The task: Return exactly the lines that run from the one containing "held, relaxed in rev-vdW-DF2" to the end of the entries, with both ends included.

Stored items:
· · · · ·
Relaxed structures: HfTaSnTe6

A uniaxial stress strained HfTaSnTe6 along [1-100]. Positive strain is tensile. The atoms and the rest of the lattice relaxed, so that the only stress is the imposed one.

HfTaSnTe6 (P3m1), -3% uniaxial strain along [1-100], relaxed in r2SCAN+D3(BJ) (VASP):
{"group": "Cm", "cell": {"a": 6.603, "b": 3.968, "c": 20.454, "beta": 91.25}, "sites": [["Hf", "2a", 0.0011, 0, 0.6636], ["Sn", "2a", 0.0007, 0, 0.0019], ["Ta", "2a", 0.4984, 0.5, 0.3345], ["Te", "2a", 0.1665, 0.5, 0.4184], ["Te", "2a", 0.1676, 0.5, 0.0915], ["Te", "2a", 0.1695, 0.5, 0.7503], ["Te", "2a", 0.3299, 0, 0.2505], ["Te", "2a", 0.3325, 0, 0.5767], ["Te", "2a", 0.3338, 0, 0.9126]]}

HfTaSnTe6 (P3m1), -3% uniaxial strain along [1-100], relaxed in rev-vdW-DF2 (VASP):
{"group": "Cm", "cell": {"a": 6.558, "b": 3.932, "c": 20.406, "beta": 91.34}, "sites": [["Hf", "2a", 0.0034, 0, 0.663], ["Sn", "2a", 0.0006, 0, 0.0021], ["Ta", "2a", 0.4962, 0.5, 0.3348], ["Te", "2a", 0.1647, 0.5, 0.4206], ["Te", "2a", 0.1665, 0.5, 0.0967], ["Te", "2a", 0.173, 0.5, 0.7519], ["Te", "2a", 0.3269, 0, 0.249], ["Te", "2a", 0.3344, 0, 0.9079], ["Te", "2a", 0.3344, 0, 0.574]]}

HfTaSnTe6 (P3m1), -1.5% uniaxial strain along [1-100], relaxed in r2SCAN+D3(BJ) (VASP):
{"group": "Cm", "cell": {"a": 6.705, "b": 3.949, "c": 20.389, "beta": 90.54}, "sites": [["Hf", "2a", 0.4999, 0.5, 0.6636], ["Sn", "2a", 0.0004, 0, 0.0021], ["Ta", "2a", 0.4999, 0.5, 0.3344], ["Te", "2a", 0.1669, 0.5, 0.4181], ["Te", "2a", 0.167, 0.5, 0.7502], ["Te", "2a", 0.167, 0.5, 0.0916], ["Te", "2a", 0.3325, 0, 0.5768], ["Te", "2a", 0.3326, 0, 0.2506], ["Te", "2a", 0.3338, 0, 0.9128]]}

HfTaSnTe6 (P3m1), -1.5% uniaxial strain along [1-100], relaxed in rev-vdW-DF2 (VASP):
{"group": "Cm", "cell": {"a": 6.659, "b": 3.917, "c": 20.33, "beta": 90.59}, "sites": [["Hf", "2a", 0.001, 0, 0.663], ["Sn", "2a", 0.0002, 0, 0.002], ["Ta", "2a", 0.4989, 0.5, 0.335], ["Te", "2a", 0.1661, 0.5, 0.4205], ["Te", "2a", 0.1667, 0.5, 0.0959], ["Te", "2a", 0.1686, 0.5, 0.7516], ["Te", "2a", 0.3314, 0, 0.2494], ["Te", "2a", 0.3336, 0, 0.5742], ["Te", "2a", 0.3336, 0, 0.9085]]}

HfTaSnTe6 (P3m1), +1.5% uniaxial strain along [1-100], relaxed in r2SCAN+D3(BJ) (VASP):
{"group": "Cm", "cell": {"a": 6.909, "b": 3.914, "c": 20.24, "beta": 90.43}, "sites": [["Hf", "2a", 0.001, 0, 0.6635], ["Sn", "2a", 0.0003, 0, 0.0025], ["Ta", "2a", 0.4986, 0.5, 0.334], ["Te", "2a", 0.1651, 0.5, 0.2505], ["Te", "2a", 0.1672, 0.5, 0.9135], ["Te", "2a", 0.1677, 0.5, 0.5769], ["Te", "2a", 0.332, 0, 0.4175], ["Te", "2a", 0.3333, 0, 0.0918], ["Te", "2a", 0.3348, 0, 0.7499]]}

HfTaSnTe6 (P3m1), +1.5% uniaxial strain along [1-100], relaxed in rev-vdW-DF2 (VASP):
{"group": "Cm", "cell": {"a": 6.862, "b": 3.889, "c": 20.166, "beta": 90.54}, "sites": [["Hf", "2a", 0.0007, 0, 0.663], ["Sn", "2a", 0.0003, 0, 0.0021], ["Ta", "2a", 0.4991, 0.5, 0.3349], ["Te", "2a", 0.1652, 0.5, 0.2496], ["Te", "2a", 0.1667, 0.5, 0.5745], ["Te", "2a", 0.1669, 0.5, 0.9094], ["Te", "2a", 0.3328, 0, 0.4202], ["Te", "2a", 0.3337, 0, 0.0951], ["Te", "2a", 0.3347, 0, 0.7512]]}

HfTaSnTe6 (P3m1), +3% uniaxial strain along [1-100], relaxed in r2SCAN+D3(BJ) (VASP):
{"group": "Cm", "cell": {"a": 7.011, "b": 3.898, "c": 20.172, "beta": 90.72}, "sites": [["Hf", "2a", 0.0008, 0, 0.6634], ["Sn", "2a", 0.0005, 0, 0.0026], ["Ta", "2a", 0.499, 0.5, 0.334], ["Te", "2a", 0.1658, 0.5, 0.2507], ["Te", "2a", 0.1672, 0.5, 0.577], ["Te", "2a", 0.1679, 0.5, 0.9137], ["Te", "2a", 0.3319, 0, 0.4174], ["Te", "2a", 0.3332, 0, 0.0918], ["Te", "2a", 0.3337, 0, 0.7495]]}

HfTaSnTe6 (P3m1), +3% uniaxial strain along [1-100], relaxed in rev-vdW-DF2 (VASP):
{"group": "Cm", "cell": {"a": 6.963, "b": 3.876, "c": 20.066, "beta": 90.98}, "sites": [["Hf", "2a", 0.0017, 0, 0.663], ["Sn", "2a", 0.0003, 0, 0.0023], ["Ta", "2a", 0.4981, 0.5, 0.3347], ["Te", "2a", 0.164, 0.5, 0.2495], ["Te", "2a", 0.1671, 0.5, 0.9098], ["Te", "2a", 0.1674, 0.5, 0.5745], ["Te", "2a", 0.3318, 0, 0.4199], ["Te", "2a", 0.3336, 0, 0.0951], ["Te", "2a", 0.336, 0, 0.7512]]}

HfTaSnTe6 (P3m1), +3% uniaxial strain along [1-100], other dimensions held, relaxed in r2SCAN+D3(BJ) (VASP):
{"group": "Cm", "cell": {"a": 7.011, "b": 3.93, "c": 20.316, "beta": 90.0}, "sites": [["Hf", "2a", 0.4986, 0.5, 0.3367], ["Sn", "2a", 0.0015, 0, 0.9971], ["Ta", "2a", 0.0002, 0, 0.6662], ["Te", "2a", 0.1673, 0.5, 0.4223], ["Te", "2a", 0.1691, 0.5, 0.7487], ["Te", "2a", 0.1705, 0.5, 0.0852], ["Te", "2a", 0.3292, 0, 0.2514], ["Te", "2a", 0.3311, 0, 0.5837], ["Te", "2a", 0.3326, 0, 0.9087]]}

HfTaSnTe6 (P3m1), +3% uniaxial strain along [1-100], other dimensions held, relaxed in rev-vdW-DF2 (VASP):
{"group": "Cm", "cell": {"a": 6.963, "b": 3.903, "c": 20.255, "beta": 90.0}, "sites": [["Hf", "2a", 0.4983, 0.5, 0.3373], ["Sn", "2a", 0.0014, 0, 0.9975], ["Ta", "2a", 0.0002, 0, 0.6652], ["Te", "2a", 0.1673, 0.5, 0.4247], ["Te", "2a", 0.1697, 0.5, 0.7494], ["Te", "2a", 0.1707, 0.5, 0.089], ["Te", "2a", 0.329, 0, 0.2501], ["Te", "2a", 0.3309, 0, 0.5809], ["Te", "2a", 0.3324, 0, 0.9058]]}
· · · · ·
Task answer:
HfTaSnTe6 (P3m1), +3% uniaxial strain along [1-100], other dimensions held, relaxed in rev-vdW-DF2 (VASP):
{"group": "Cm", "cell": {"a": 6.963, "b": 3.903, "c": 20.255, "beta": 90.0}, "sites": [["Hf", "2a", 0.4983, 0.5, 0.3373], ["Sn", "2a", 0.0014, 0, 0.9975], ["Ta", "2a", 0.0002, 0, 0.6652], ["Te", "2a", 0.1673, 0.5, 0.4247], ["Te", "2a", 0.1697, 0.5, 0.7494], ["Te", "2a", 0.1707, 0.5, 0.089], ["Te", "2a", 0.329, 0, 0.2501], ["Te", "2a", 0.3309, 0, 0.5809], ["Te", "2a", 0.3324, 0, 0.9058]]}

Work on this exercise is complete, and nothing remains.